Currently, the estimated $650 million project is in the planning stage, which includes an ITS predeployment study led by the IBI Group with support from TTI.
“Our role is to help the different stakeholders identify and develop technologies that can be implemented at the new port of entry — to not only measure the crossing times, but also offer potential approaches to implement dynamic toll pricing models,” says Juan Villa, program manager of TTI‘s Mexico City Office. “Technology plays an extremely important role because by using technology, you can increase the efficiency of both truck and vehicle traffic using the new port of entry.”
The ITS predeployment study is assessing innovative operating concepts and technologies that can help to develop a secure, state-of-the-art border crossing. Examples of evaluation areas include:
- traveler notification of border wait times,
- pricing and
- truck segmentation to streamline traffic.
The cross-border ITS revenue collection technologies will provide value to the customer and fund the point of entry through dynamic toll pricing models based on border wait/crossing times. The ITS solution will focus on congestion management to provide predictable wait times for passenger and commercial customers. Because the new crossing will be in proximity to existing nontolled crossings, it will need to provide user value that the current free crossing alternatives do not offer, potentially something above and beyond shorter crossing times.
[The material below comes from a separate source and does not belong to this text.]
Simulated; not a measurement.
{"formula": "CrAu5", "space_group": "Cmmm", "property": "magnetic ground state among collinear orders", "method": {"name": "r²SCAN", "program": "dft", "known_error": "On metals of V to Ni other than oxides and halides in our tests, it told rightly whether a magnet has a net moment or is an antiferromagnet in 82 of 96, made strong magnets' net moments 14% too large on average, and gave moments to 13 of 22 that have no magnetic order. Its competing phases and elements may have used one too. Put on one zero, their energies agreed within 0.13 meV per atom in nine of ten, but about one magnetic run in fifty ended in another state."}, "notes": ["The moments are spins alone, and a site's is that within a sphere whose radius is about 0.4 of its atom's shortest bond.", "A label such as Au1 counts that element's sites, in the structure's order.", "The values with spin–orbit coupling rest on a further run, with no atom moved and the spins started along c. All the others leave it out.", "r²SCAN puts the magnetic metals Cr, Fe and Co too low in energy beside many of their compounds, so one that has been made can seem unstable, most of all where that element is among its competing phases.", "r²SCAN can give a metal moments that are too large, or that the real one lacks, and can choose the wrong order."], "caution": "Some of these results are doubtful; see the notes after them.", "values": {"magnetic_order": "antiferromagnetic", "kind_of_order_is_decided_in_this_method": true, "net_moment_μB_per_formula_unit": 0.0, "site_moments_μB": {"Cr": [3.83, -3.83], "Au1": [0.07, -0.07], "Au2": [0.07, -0.07], "Au3": [0.03, -0.03]}, "with_spin_orbit": {"sizes_of_spin_moments_μB": {"Cr": 3.8}}, "without_it_on_the_same_k_points": {"sizes_of_spin_moments_μB": {"Cr": 3.82}}, "list_of_orders": [{"order": "the ground state's order (spins opposed in none of the Cr–Cr pairs at 4.09 Å and all at 6.49 Å)", "energy_meV_per_magnetic_atom": -16.3}, {"order": "parallel spins", "energy_meV_per_magnetic_atom": 0}, {"order": "spins opposed in all of the Cr–Cr pairs at 4.09 Å and half at 6.49 Å", "energy_meV_per_magnetic_atom": 31}, {"order": "spins opposed in half of the Cr–Cr pairs at 4.09 Å and half at 6.49 Å", "energy_meV_per_magnetic_atom": 42}]}, "structure": {"cell": {"a": 4.147, "b": 12.376, "c": 4.02}, "sites": [["Cr", "2a", 0, 0, 0], ["Au", "2c", 0.5, 0, 0.5], ["Au", "4i", 0, 0.3366, 0], ["Au", "4j", 0, 0.1636, 0.5]], "relaxed_in": "r²SCAN", "starting_structure": "a calculated one from the Alexandria database"}, "ground_state": {"method": "r²SCAN", "program": "dft", "energy_above_hull_meV_per_atom": 10}, "notes_on_the_results": {"notes": ["By their coarse meshes of k-points, the list's energies can be several meV off.", "Spins are parallel out to 5.78 Å, and opposed in all of the Cr–Cr pairs at 6.53 Å and in all at 7.66 Å. The spins form alternating (010) layers, 6.2 Å apart.", "This is the lowest state found from six collinear starts. The list's distances and energies, per Cr, are from rougher runs with fewer k-points, on the structure relaxed from parallel spins. With the two compared states relaxed and with the full k-points, this state lies 31 meV per Cr below parallel spins. The list leaves out further states, from +53 up."]}}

“This is the first time that ITS has been included in the development of a border crossing project,” says Villa. “In the past, ITS technologies had to be retrofitted into an existing port of entry. Since this is a new project, we have the ability to implement and design these technologies from the very beginning. The main benefit to the public is that they may now access information such as crossing wait times that will allow them to make travel decisions in advance, and that could save them time and money.”